AMT Patched, Taxpayers Win
Congress passes temporary fix to AMT without Democrat tax increases

WASHINGTON, D.C. – In a victory for taxpayers, last night Congress passed a patch to the Alternative Minimum Tax (AMT), preventing 23 million Americans from being hit with the tax this year.  By waiving Democrat pay-go rules, the temporary tax fix was accomplished without permanently raising other taxes, despite opposition from the majority party.

Rep. Charles Rangel (D-N.Y.) argued for a surtax of up to 4.6 percent on families earning as little as $150,000 per year.  Several Republican congressmen promoted measures to fix the AMT without raising taxes.    The House Republican Study Committee (RSC) introduced H.R. 3818, the “Taxpayer Choice Act of 2007.”  This bill would repeal the AMT, and implement an optional “simplified income tax” system with a top rate of only 25% (15% for capital gains and qualified dividends).

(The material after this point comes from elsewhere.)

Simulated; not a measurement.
{"formula": "CuPtTe4", "space_group": "P2/m", "property": "electric field gradients and quadrupole couplings", "method": {"name": "r²SCAN+rVV10", "program": "our DFT code", "known_error": "In our tests on 74 crystals, 83 quadrupole couplings of various elements lay typically 10% from the measured ones, and within 25% four times in five, though small ones can be far off."}, "notes": ["The gradients are for atoms at rest. Vzz is the tensor's principal value of largest size. A coupling is the size of eQVzz/h, for the isotope's tabulated quadrupole moment Q (Stone, IAEA, INDC(NDS)-0833, 2021). A site's number counts its element's sites in the structure's order. The gradients are calculated with harder PAW data than usual, which can change the gradients at elements other than Pt by about a tenth.", "Spin–orbit coupling is left out, which can move the gradients at and beside Pt and Te. In our tests it moved some heavy elements' by next to nothing, and Bi's in Bi₂Se₃ by over half.", "The gradient at Pt is what is left of large parts that cancel. In our repeats of gradients over 0.3 × 10²¹ V/m² that passed our other checks, our DFT code's and VASP's sizes differed by over a quarter at 3 of 36 sites of Pd and 12 of 55 of Pt."], "caution": "Some of these results are doubtful; see the notes after them.", "values": {"sites": {"Cu": {"Vzz_1e21_V_per_m2": -0.83, "asymmetry": 0.55, "isotope": "63Cu", "quadrupole_coupling_size_MHz": 4.43, "highest_NQR_line_MHz": 2.32}, "Te1": {"Vzz_1e21_V_per_m2": -19.1, "asymmetry": 0.39}, "Te2": {"Vzz_1e21_V_per_m2": 22.7, "asymmetry": 0.88}}}, "structure": {"cell": {"a": 6.419, "b": 4.026, "c": 6.884, "beta": 119.07}, "sites": [["Cu", "1a", 0, 0, 0], ["Pt", "1h", 0.5, 0.5, 0.5], ["Te", "2m", 0.4616, 0, 0.2275], ["Te", "2n", 0.0248, 0.5, 0.2828]], "relaxed_in": "r²SCAN+rVV10", "starting_structure": "a calculated one from the Alexandria database"}, "ground_state": {"method": "r²SCAN+rVV10", "program": "our DFT code", "energy_above_hull_meV_per_atom": 76, "magnetic_order": "none"}, "notes_on_the_results": {"notes": ["By Löwdin's projections, Pt's d orbitals hold 8.90 electrons, and dxy + dx²−y² − (dxz + dyz)/2 − dz² is −0.04, with z along the axis of Vzz. These counts move charge from anions to cations, so they compare only between sites with like neighbours, and to about 0.03 electron. A positive imbalance makes Vzz more positive, but uneven p orbitals, which aren't counted, often outweigh it.", "At Cu, Te1 and Te2, a coarser mesh of k-points may change the gradient by up to a quarter, or by 0.04 × 10²¹ V/m² where it is small.", "Where the asymmetry is near 1, Vzz's sign and axis say little."]}, "run_times": {"this_property": ["Our DFT code, r²SCAN+rVV10 single point with electric field gradients, 2 runs (6 atoms, 800 eV cutoff): 46 s (1,248 k-points) and 53 s (2,640 k-points) on 16 vCPUs (Intel Xeon).", "Our DFT code, r²SCAN+rVV10 single point (6 atoms, 560 k-points): 14 s on 16 vCPUs (Intel Xeon).", "Together these used 30 vCPU-minutes."]}}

 “The temporary patch is a major victory for taxpayers, considering the tax hikes Democrats in Congress were pushing,” said Grover Norquist, president of Americans for Tax Reform. “The House Republican Study Committee’s ‘Taxpayer Choice Act’ is a pro-growth way to permanently fix the AMT – by eliminating it.”

The AMT was created by Democrat President Lyndon Johnson as a tax on a handful of Americans with high incomes.  Later, President Clinton raised the AMT from 24 to 28 percent with the help of members of Congress such as Rep. Nancy Pelosi (D-Calif.), Rep. Rangel  and Sen. Reid (D-Nev.). 

“Right now, 40 percent of AMT taxpayers are paying this tax solely because of the 1993 Clinton AMT tax increase.  Raising taxes again will create drag on the economy and will not fix the problem,” continued Norquist. “The next step is to repeal the onerous AMT and replace it with a simplified income tax.”